For Cate Shortland, who emerged as a filmmaker of great sensitivity and visual style with Somersault in 2004, it brought enough angst to have her quit filmmaking.
''After Somersault, I really felt I didn't want to make films any more,'' the Sydney writer-director says over coffee in a Marrickville cafe, her bike parked outside. ''I think I was just totally overwhelmed by the attention.''
She pauses. ''I just didn't want the attention.''
Eight years ago, Somersault, Shortland's first film, made a strong debut at the Cannes Film Festival. The tender drama, about a vulnerable teenage girl searching for love in a ski-resort town, went on to win warm reviews and appreciative audiences in Australia, launched Abbie Cornish's Hollywood career and won virtually every Australian film award, including a clean-sweep 13 out of 13 at the AFIs.
But as much as Shortland enjoyed making the film, she discovered how much she disliked appearing on television and having her photograph taken. It was as though the sensitivity required to tell the story was at odds with the job as the public face of it. ''I'm interested in ideas and storytelling, not in getting my photo taken,'' she says. ''How would you like to have your photo taken every time you talked to someone?''
Also troubling was an industry backlash against the film that included one attendee wearing a ''Somersault sucks'' shirt to an awards ceremony.
And when Shortland was reduced to tears at another public event - she won't reveal the comments that upset her - she wanted out.
''You don't make films to go to awards ceremonies or critics' dinners,'' she says. ''You also have to have a thick skin and just continue living your life and enjoying the world and not reading what people write about you …
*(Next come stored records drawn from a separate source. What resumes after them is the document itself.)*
O 0.567 4.332 23.753
O 0.342 7.611 23.813
O 3.564 0.841 23.933
O 6.077 0.859 23.893
O 5.216 4.499 24.248
O 5.848 8.165 24.167
O 8.61 8.9 24.34

A slab (Hf24Nd4O106Ra4Si24), relaxed in r2SCAN:
162
Lattice="10.5 0 0 0 10.5 0 0 0 30" pbc="T T F"
O 4.976 3.59 5.394
O 7.311 4.863 5.446
O 5.118 6.359 5.455
O 6.064 8.851 5.507
O 5.819 0.955 5.596
O 8.28 0.032 5.727
O 8.697 2.614 5.701
O 0.345 1.408 5.773
O 3.318 1.573 5.873
Si 5.746 4.946 5.911
Si 4.845 2.131 6.146
O 3.46 8.271 6.11
Si 6.719 10.214 6.131
O 9.864 5.05 6.204
Si 5.002 7.804 6.184
Si 9.296 1.217 6.277
Si 8.514 4.124 6.258
Si 1.825 1.175 6.451
O 1.703 10.051 6.456
O 1.164 7.209 6.662
Si 2.095 8.552 6.936
Si 0.31 5.913 7.236
O 5.679 4.941 7.544
O 1.847 2.175 7.739
O 5.481 2.404 7.657
O 7.958 3.794 7.755
O 5.318 7.782 7.784
O 6.62 9.999 7.769
O 9.252 0.925 7.906
O 1.253 4.799 7.968
Si 6.4 3.652 8.227
O 9.771 6.56 8.261
O 2.117 8.838 8.535
Si 1.799 3.466 8.717
Si 5.643 9.071 8.718
O 8.858 8.914 8.935
O 4.357 10.012 9.036
Si 8.915 0.03 9.232
O 3.273 4.064 9.201
Si 9.284 7.469 9.435
Si 2.875 9.73 9.672
O 6.622 3.58 9.908
O 2.268 0.672 10.039
O 0.911 2.903 9.961
O 7.566 0.311 10.084
O 10.199 0.399 10.141
O 6.16 8.418 10.069
O 5.141 5.986 10.229
O 2.423 6.34 10.212
O 8.038 6.69 10.155
Si 3.637 5.244 10.292
O 0.037 7.686 10.456
Si 0.903 1.38 10.576
Si 6.438 6.936 10.661
Si 1.606 7.482 11.039
O 2.603 8.79 10.978
Si 7.047 3.411 11.539
Si 7.157 0.273 11.696
O 3.482 4.49 11.706
O 7.132 1.874 11.991
O 8.479 4.083 12.092
O 0.812 1.46 12.162
O 6.734 7.076 12.219
O 5.834 10.081 12.275
O 5.93 4.105 12.483
O 1.168 7.177 12.525
O 8.416 10.024 12.454
Nd 9.115 7.594 12.683
Si 4.493 4.626 13
O 4.428 6.214 13.349
Si 9.217 4.277 13.585
Si 0.461 1.895 13.675
O 0.231 3.542 13.66
Nd 5.314 8.31 13.678
O 9.629 5.818 13.876
O 3.707 3.956 14.22
Nd 2.133 5.935 14.195
O 9.552 1.382 14.292
O 7.566 8.286 14.469
Hf 8.585 10.061 14.518
O 1.64 1.321 14.607
O 10.312 9.143 14.636
O 3.005 8.065 14.71
O 8.287 3.876 14.825
Hf 1.412 10.043 15.726
O 7.601 0.385 15.997
Ra 7.671 6.103 16.29
O 3.26 10.038 16.339
O 2.416 5.965 16.422
Nd 8.549 2.324 16.488
Ra 2.903 3.011 16.515
Hf 3.254 7.778 16.663
O 5.295 7.454 16.789
O 0.535 0.786 17.023
O 1.203 8.407 17.142
O 6.746 3.343 17.464
Ra 5.651 0.043 17.754
O 9.733 6.007 18.548
O 4.447 2.261 18.611
O 4.378 5.397 18.601
O 3.848 8.558 18.57
O 9.359 2.24 18.666
Hf 0.13 7.803 18.725
O 9.636 9.507 18.806
Hf 0.411 0.959 18.999
O 6.931 5.812 19.028
Hf 5.377 7.164 18.957
Hf 5.658 3.938 19.058
O 1.703 2.539 19.236
O 6.882 8.508 19.251
O 2.003 0.124 19.917
O 7.242 0.632 19.998
O 1.563 7.757 20.029
Ra 2.043 5.124 20.114
Hf 3.362 1.875 20.249
Hf 8.573 5.535 20.216
Hf 8.262 9.416 20.307
Hf 8.362 2.213 20.394
O 7.168 3.796 20.423
Hf 3.121 9.02 20.372
O 9.312 7.444 20.695
O 4.399 0.221 20.779
O 9.746 0.564 20.812
O 4.345 3.631 20.776
O 9.738 3.974 20.811
O 4.509 7.46 20.795
O 3.201 5.624 22.446
O 8.448 5.629 22.446
O 3.198 9.14 22.443
O 8.447 9.139 22.442
O 3.198 2.131 22.451
O 8.449 2.127 22.451
O 0.474 2.129 22.65
O 5.724 2.126 22.64
O 0.471 5.626 22.643
O 5.722 5.622 22.647
O 0.471 9.131 22.64
O 5.721 9.126 22.643
Hf 4.605 0.377 22.932
Hf 9.855 0.379 22.935
Hf 4.606 3.873 22.937
Hf 9.857 3.876 22.938
Hf 4.611 7.375 22.933
Hf 9.858 7.379 22.93
Hf 1.942 2.128 24.037
Hf 7.189 2.124 24.033
Hf 1.943 5.626 24.029
Hf 7.194 5.623 24.032
Hf 1.942 9.131 24.027
Hf 7.194 9.128 24.029
O 3.231 0.379 24.405
O 8.48 0.376 24.407
O 3.233 3.878 24.41
O 8.481 3.878 24.406
O 3.235 7.38 24.399
O 8.485 7.38 24.399
O 0.789 0.376 24.461
O 6.038 0.377 24.458
O 0.793 3.88 24.464
O 6.041 3.872 24.462
O 0.796 7.379 24.452
O 6.046 7.374 24.458
Relaxed structures from a DFT study of these cases:
- tetrakis(dimethylamido)molybdenum adsorbed on a full inhibitor layer of acetylacetone (enol) (bound by Hacac → C5H7O2* + ½ H2; 3.3 per nm²) on bare Mo(110)
- the reaction Mo(NMe2)4 → C8H23MoN4* + H* (by C-H scission; Mo(NMe2)4 = tetrakis(dimethylamido)molybdenum) at a full inhibitor layer of acetylacetone (enol) (bound by Hacac → C5H7O2* + ½ H2; 3.3 per nm²) on bare Mo(110)
- the reaction [C5H7O2]* + Mo(NMe2)4 → NMe2* + [C5H7O2]Mo(NMe2)3* (Mo(NMe2)4 = tetrakis(dimethylamido)molybdenum) at a full inhibitor layer of acetylacetone (enol) (bound by Hacac → C5H7O2* + ½ H2; 3.3 per nm²) on bare Mo(110)
- the reaction Mo(NMe2)4 → Mo(NMe2)3* + NMe2* (Mo(NMe2)4 = tetrakis(dimethylamido)molybdenum) at a full inhibitor layer of acetylacetone (enol) (bound by Hacac → C5H7O2* + ½ H2; 3.3 per nm²) on bare Mo(110)
- tetrakis(dimethylamido)molybdenum adsorbed on a full inhibitor layer of acetylacetone (enol) (bound by Hacac → C5H7O2* + ½ H2; 3.3 per nm²), less one molecule per cell, on bare Mo(110)
- the reaction Mo(NMe2)4 → C8H23MoN4* + H* (by C-H scission; Mo(NMe2)4 = tetrakis(dimethylamido)molybdenum) at a full inhibitor layer of acetylacetone (enol) (bound by Hacac → C5H7O2* + ½ H2; 3.3 per nm²), less one molecule per cell, on bare Mo(110)
- the reaction Mo(NMe2)4 → Mo(NMe2)3* + NMe2* (Mo(NMe2)4 = tetrakis(dimethylamido)molybdenum) at a full inhibitor layer of acetylacetone (enol) (bound by Hacac → C5H7O2* + ½ H2; 3.3 per nm²), less one molecule per cell, on bare Mo(110)
- the reaction [C5H7O2]* + Mo(NMe2)4 → NMe2* + [C5H7O2]Mo(NMe2)3* (Mo(NMe2)4 = tetrakis(dimethylamido)molybdenum) at a full inhibitor layer of acetylacetone (enol) (bound by Hacac → C5H7O2* + ½ H2; 3.3 per nm²), less one molecule per cell, on bare Mo(110)

They can include metastable forms and reference structures, such as a clean host or a free molecule. Learned potentials proposed many of the starting structures, and made any amorphous part.

A slab (C28H52Mo89N4O8), relaxed in r2SCAN+rVV10 with the first 44 atoms held:
181
Lattice="12.9631 0 0 -6.1003 11.8623 0 0 0 30" pbc="T T F"
Mo 6.482 0 6
Mo 9.15 0.539 6
Mo 11.819 1.078 6
Mo 1.525 1.618 6
Mo 4.194 2.157 6
Mo 6.863 2.696 6
Mo 9.532 3.235 6
Mo -0.762 3.774 6
Mo 1.906 4.314 6
Mo 4.575 4.853 6
Mo 7.244 5.392 6
Mo -3.05 5.931 6
Mo -0.381 6.47 6
Mo 2.288 7.01 6
Mo 4.957 7.549 6
Mo 7.625 8.088 6
Mo -2.669 8.627 6
Mo 0 9.166 6
Mo 2.669 9.706 6
Mo 5.338 10.245 6
Mo -4.957 10.784 6
Mo -2.288 11.323 6
Mo 0 0 8.223
Mo 2.669 0.539 8.223
Mo 5.338 1.078 8.223
Mo 8.007 1.618 8.223
Mo 10.676 2.157 8.223
Mo 0.381 2.696 8.223
Mo 3.05 3.235 8.223
Mo 5.719 3.774 8.223
Mo 8.388 4.314 8.223
Mo -1.906 4.853 8.223
Mo 0.763 5.392 8.223
Mo 3.431 5.931 8.223
Mo 6.1 6.47 8.223
Mo 8.769 7.01 8.223
Mo -1.525 7.549 8.223
Mo 1.144 8.088 8.223
Mo 3.813 8.627 8.223
Mo 6.482 9.166 8.223
Mo -3.813 9.706 8.223
Mo -1.144 10.245 8.223
Mo 1.525 10.784 8.223
Mo 4.194 11.323 8.223
Mo 9.139 0.514 10.422
Mo 11.816 1.067 10.422
Mo 6.86 2.679 10.421
Mo 9.524 3.268 10.442
Mo -0.748 3.767 10.433
Mo 1.898 4.339 10.382
Mo 7.261 5.389 10.429
Mo 7.635 8.062 10.409
Mo -2.691 8.643 10.398
Mo 6.493 0.005 10.472
Mo 1.544 1.601 10.468
Mo 4.212 2.155 10.507
Mo 4.586 4.858 10.5
Mo -3.034 5.95 10.481
Mo -0.378 6.497 10.5
Mo 2.271 7.006 10.463
Mo 4.952 7.551 10.453
Mo 0.001 9.171 10.497
Mo 2.658 9.701 10.512
Mo 5.361 10.249 10.451
Mo -4.954 10.798 10.497
Mo -2.271 11.317 10.459
Mo 3.827 8.614 12.535
Mo 12.908 0.081 12.635
Mo 8.038 1.627 12.63
Mo 10.704 2.133 12.55
Mo 0.414 2.786 12.558
Mo 8.378 4.301 12.6
Mo 3.471 5.902 12.617
Mo 8.806 6.946 12.621
Mo 6.517 9.073 12.584
Mo -3.869 9.758 12.628
Mo -1.172 10.293 12.621
Mo 5.269 1.117 12.652
Mo 2.918 3.266 12.656
Mo 5.887 3.777 12.699
Mo 0.753 5.461 12.65
Mo 6.131 6.46 12.692
Mo -1.609 7.72 12.662
Mo 1.534 10.726 12.716
Mo 4.2 11.319 12.672
Mo 2.573 0.565 12.755
Mo -1.678 4.848 12.754
Mo 1.095 8.156 12.803
H -1.817 11.849 13.762
O 8.788 0.143 14.137
O -1.356 3.184 14.138
O 9.687 5.438 14.064
O 5.665 11.141 14.224
O 5.211 2.531 14.259
O 4.798 6.536 14.277
O 1.287 0.285 14.364
O 0.833 6.539 14.351
C 9.317 2.461 14.541
C 3.796 4.419 14.469
C 5.118 5.165 14.509
C 7.613 9.751 14.516
C 3.907 2.959 14.614
C -0.439 5.917 14.612
C -2.911 6.71 14.598
C 6.135 9.879 14.589
C -4.361 10.853 14.63
C 8.361 1.365 14.715
C 10.751 2.199 14.677
C -1.476 6.979 14.696
C 1.645 9.259 14.806
H 8.926 3.41 14.933
H 2.223 10.19 14.873
H 2.382 8.462 14.986
H -1.134 9.668 14.971
H 3.045 4.849 15.141
H 7.93 8.896 15.1
H -1.239 7.745 15.436
H -0.222 11.097 15.508
H 8.142 7.03 15.582
H 6.427 1.148 15.673
H -0.6 1.232 15.701
H 0.418 4.239 15.707
H 4.361 9.347 15.686
C 5.931 4.981 15.776
H 6.805 5.63 15.767
C 9.209 7.01 15.812
C 5.448 9.314 15.8
C -0.467 10.065 15.773
H -2.633 11.385 15.807
C 7.483 1.245 15.922
H 3.556 1.285 15.894
C 11.317 1.495 15.863
C 3.416 2.36 15.897
H 6.273 3.95 15.856
C -0.297 5.052 15.852
N 0.699 9.233 15.929
C -3.551 10.812 15.898
H 2.353 2.561 16.038
H 5.735 8.273 15.955
H 10.759 0.583 16.07
H -1.258 4.616 16.129
H -3.276 9.791 16.149
H 2.099 6.653 16.264
H -3.47 7.955 16.267
H 7.789 0.372 16.507
H 7.596 2.133 16.547
H 3.842 6.69 16.519
H 9.381 6.217 16.552
H 11.247 2.155 16.74
H 3.974 2.78 16.746
H 5.328 5.214 16.663
H 0.048 5.684 16.679
H 5.716 9.896 16.693
H -1.05 10.063 16.701
H -4.143 11.23 16.722
C 2.875 6.654 17.032
H -1.329 7.443 17.436
H 2.815 5.707 17.592
Mo 1.249 9.018 17.773
N 2.733 7.806 17.902
H 3.847 10.542 18
H 9.341 0.345 18.072
C -1.29 7.534 18.52
C 3.186 11.217 18.544
H 6.996 0.742 18.644
H 4.721 7.84 18.592
N 1.828 10.698 18.554
H -1.18 6.524 18.943
H -2.256 7.932 18.866
N -0.207 8.411 18.915
C 3.697 7.788 18.988
H -0.112 11.234 19.152
C 0.901 11.638 19.165
H 3.619 6.865 19.579
H 3.568 11.325 19.57
H 3.543 8.64 19.652
H 1.18 11.832 20.211
C -0.114 8.525 20.361
H 0.727 9.16 20.642
H 0.019 7.543 20.837
H -1.03 8.969 20.776

A slab (C20H28Mo88O8), relaxed in r2SCAN+rVV10 with the first 44 atoms held:
144
Lattice="12.9631 0 0 -6.1003 11.8623 0 0 0 25" pbc="T T F"
Mo 6.482 0 6
Mo 9.15 0.539 6
Mo 11.819 1.078 6
Mo 1.525 1.618 6
Mo 4.194 2.157 6
Mo 6.863 2.696 6
Mo 9.532 3.235 6
Mo -0.762 3.774 6
Mo 1.906 4.314 6
Mo 4.575 4.853 6
Mo 7.244 5.392 6
Mo -3.05 5.931 6
Mo -0.381 6.47 6
Mo 2.288 7.01 6
Mo 4.957 7.549 6
Mo 7.625 8.088 6
Mo -2.669 8.627 6
Mo 0 9.166 6
Mo 2.669 9.706 6
Mo 5.338 10.245 6
Mo -4.957 10.784 6
Mo -2.288 11.323 6
Mo 0 0 8.223
Mo 2.669 0.539 8.223
Mo 5.338 1.078 8.223
Mo 8.007 1.618 8.223
Mo 10.676 2.157 8.223
Mo 0.381 2.696 8.223
Mo 3.05 3.235 8.223
Mo 5.719 3.774 8.223
Mo 8.388 4.314 8.223
Mo -1.906 4.853 8.223
Mo 0.763 5.392 8.223
Mo 3.431 5.931 8.223
Mo 6.1 6.47 8.223
Mo 8.769 7.01 8.223
Mo -1.525 7.549 8.223
Mo 1.144 8.088 8.223
Mo 3.813 8.627 8.223
Mo 6.482 9.166 8.223
Mo -3.813 9.706 8.223
Mo -1.144 10.245 8.223
Mo 1.525 10.784 8.223
Mo 4.194 11.323 8.223
Mo 9.154 0.516 10.423
Mo 11.817 1.07 10.437
Mo 6.863 2.674 10.431
Mo 9.524 3.266 10.449
Mo -0.75 3.767 10.442
Mo 1.894 4.338 10.385
Mo 7.629 8.069 10.42
Mo -2.692 8.634 10.39
Mo -2.267 11.323 10.448
Mo 1.555 1.608 10.46
Mo 4.214 2.156 10.503
Mo 4.584 4.856 10.509
Mo 7.258 5.387 10.451
Mo -3.037 5.943 10.489
Mo -0.389 6.486 10.5
Mo 2.271 7.009 10.461
Mo 4.97 7.545 10.463
Mo -0.007 9.166 10.475
Mo 2.674 9.702 10.487
Mo 5.361 10.252 10.453
Mo -4.96 10.806 10.499
Mo 0.402 11.857 10.46
Mo 3.738 8.595 12.546
Mo 0.008 0.073 12.614
Mo 10.691 2.115 12.571
Mo 0.4 2.789 12.577
Mo 2.901 3.265 12.647
Mo 8.359 4.304 12.607
Mo 3.466 5.892 12.638
Mo 8.822 6.949 12.643
Mo 6.522 9.08 12.649
Mo -3.805 9.746 12.585
Mo -1.128 10.328 12.603
Mo 1.47 10.759 12.632
Mo 2.609 0.564 12.74
Mo 5.263 1.09 12.657
Mo 8.058 1.612 12.651
Mo 5.893 3.767 12.732
Mo 0.748 5.454 12.667
Mo 6.127 6.511 12.694
Mo -1.606 7.721 12.653
Mo 1.147 8.122 12.696
Mo 4.193 11.314 12.668
Mo -1.696 4.839 12.773
O 9.687 5.45 14.083
O 5.793 10.868 14.057
O 2.648 11.858 14.132
O -1.391 3.131 14.193
O 5.157 2.472 14.266
O 4.797 6.484 14.269
O 0.839 6.627 14.321
O 1.412 0.215 14.394
C 3.77 4.385 14.478
C 5.105 5.108 14.519
C 9.312 2.307 14.629
C 3.857 2.919 14.619
C -0.417 5.984 14.618
C -2.914 6.708 14.648
C 7.798 9.692 14.609
C -4.183 10.791 14.597
C 8.354 1.208 14.741
C 10.759 2.081 14.692
C -1.482 7.018 14.708
C 6.343 9.748 14.686
H 8.923 3.247 15.038
H 3.03 4.839 15.152
H 8.161 8.836 15.155
H -1.259 7.805 15.437
H -2.27 11.329 15.454
H 6.603 0.355 15.611
H -0.539 1.058 15.574
H 4.496 9.143 15.566
H 0.498 4.336 15.704
H 8.163 6.947 15.702
H -2.756 9.675 15.735
C -3.131 10.696 15.679
C 11.386 1.307 15.801
C 5.854 4.971 15.827
H 6.794 5.519 15.799
C 5.554 9.218 15.836
C 7.41 1.041 15.881
H 3.344 1.249 15.878
C 3.329 2.331 15.893
C -0.236 5.13 15.858
C 9.237 6.952 15.897
H 10.834 0.384 15.982
H 2.296 2.645 16.05
H 6.076 3.924 16.03
H 6.968 1.999 16.149
H -1.18 4.664 16.143
H 5.897 8.219 16.104
H -3.454 7.887 16.381
H 5.237 5.365 16.646
H 9.456 6.14 16.602
H 11.361 1.907 16.72
H 3.933 2.679 16.742
H 0.103 5.775 16.678
H 5.644 9.873 16.712
H -3.541 10.978 16.658
H 7.937 0.641 16.757

A slab (C20H28Mo88O8), relaxed in r2SCAN+rVV10 with the first 44 atoms held:
144
Lattice="12.9631 0 0 -6.1003 11.8623 0 0 0 25" pbc="T T F"
Mo 6.482 0 6
Mo 9.15 0.539 6
Mo 11.819 1.078 6
Mo 1.525 1.618 6
Mo 4.194 2.157 6
Mo 6.863 2.696 6
Mo 9.532 3.235 6
Mo -0.762 3.774 6
Mo 1.906 4.314 6
Mo 4.575 4.853 6
Mo 7.244 5.392 6
Mo -3.05 5.931 6
Mo -0.381 6.47 6
Mo 2.288 7.01 6
Mo 4.957 7.549 6
Mo 7.625 8.088 6
Mo -2.669 8.627 6
Mo 0 9.166 6
Mo 2.669 9.706 6
Mo 5.338 10.245 6
Mo -4.957 10.784 6
Mo -2.288 11.323 6
Mo 0 0 8.223
Mo 2.669 0.539 8.223
Mo 5.338 1.078 8.223
Mo 8.007 1.618 8.223
Mo 10.676 2.157 8.223
Mo 0.381 2.696 8.223
Mo 3.05 3.235 8.223
Mo 5.719 3.774 8.223
Mo 8.388 4.314 8.223
Mo -1.906 4.853 8.223
Mo 0.763 5.392 8.223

''I just had to get over that and I did. I went into a whole different way of living my life.''
And a very different way it was. After making the TV movie The Silence, starring Richard Roxburgh and Essie Davis, Shortland and her filmmaker husband, Tony Krawitz, moved to South Africa, where he was working on a script, and volunteered in a distressed township, helping sufferers of HIV and tuberculosis.
They also adopted a South African son, Jonathan, now 17, and later a daughter, Rosie, 4.
It was only after an extended break that Shortland was inspired to return to filmmaking when she read Rachel Seiffert's Booker Prize shortlisted novel, The Dark Room, which features three stories that delve into Germany's loss of innocence during World War II.
Instead of accepting offers to direct in the US or Britain, she took on the challenge of making a German-language film in Germany, the drama Lore, which is based on one of the stories.
It centres on a teenage girl, Lore (Saskia Rosendahl), who leads her younger siblings across the carnage of Europe at the end of World War II, meeting a Jewish youth, Thomas (Kai-Peter Malina), and struggling to understand her parents' Nazi past.
It was an unlikely project for any Australian filmmaker, especially one who doesn't speak German.
Shortland was the youngest of three daughters. Her father drove and repaired trucks and was passionate about military history. Her mother loved literature. Growing up in a red-brick suburb in Canberra, Shortland discovered a love for film via the Electric Shadows cinema.
''My elder sister, from when I was about 13, used to take me to Andy Warhol retrospectives and French New Wave and German expressionist [films],'' Shortland says. ''That was a huge part of thinking that film was a way out, a different world.''
Later in Sydney, she studied fine arts and history at university, worked with Liz Watts - the producer of Lore many years later - in a cafe outside the Valhalla cinema and made short films while applying four times before getting into the Australian Film, Television and Radio School. She also fell in with a Darlinghurst clique of musicians, artists and photographers.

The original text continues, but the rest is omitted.